My dear daughter, who I have known for a whole four years now since NORCAP helped me find her, is 40 today. Unbelievable. I only feel 40 myself; well, perhaps 45. She says she feels 28. Hard to believe that 40 years ago, in weather just like this, snow on the ground, I gave birth to her after a dresdful 36 hour labour. She was born with the cord wrapped round her neck, and was a horrible blue-grey colour and I thought she was dead. I lay there with a dull, leaden feeling in my heart. I can remember thinking, as a despised 'unmarried mother', that if she were dead, it would be problem solved, I wouldn't have to make the ghastly decision about adoption. They rushed her off to give her oxygen and then pronounced her very much alive. For which I am now incredibly grateful!

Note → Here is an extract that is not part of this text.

{"compound": "CaSnBr4", "space_group": "No. 12", "system": "neutral calcium self-interstitial, 36-atom supercell", "method": "DFT-HSE06", "calculated energy gap between occupied and unoccupied states [eV]": 1.680}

I remember ringing my mother from the ward. "I've had the baby," I said. "It's a - " The phone was slammed down the other end. My mother didn't want to know. My father didn't know I'd even been pregnant. When he did find out, I got a severe tongue-lashing and was ordered to marry the first decent man who asked me and never let this kind of disgrace befall the family again.
What a huge difference 40 years has made. If I had given birth to her now, married or not, nobody would have turned a hair and I would have had no difficulty finding somewhere to live. I'd even have got state help. Only two years after having Rowan, as I christened her, councils started offering flats to single mothers. I had just missed out.
Both of us have had our difficult times, but the great thing is that we finally met, and bonded. Though nothing can make up for those lost years of child-rearing, the joys of cuddling and playing with my infant daughter, of opening her up creatively by introducing her to poetry and music and art, like my own mother did. But her adoptive mum - who incidentally was abandoned by her own husband and left to bring up two adoptive children on her own ("I ended up a single mum, too," she told me) - did a marvellous job, probably a better one than I could have done.
So now I have a gorgeous grown-up daughter called Rhiannon, but still a tiny blonde baby called Rowan forever nestles in my heart.
Rowan and I in the pub on the day we met for the very first time.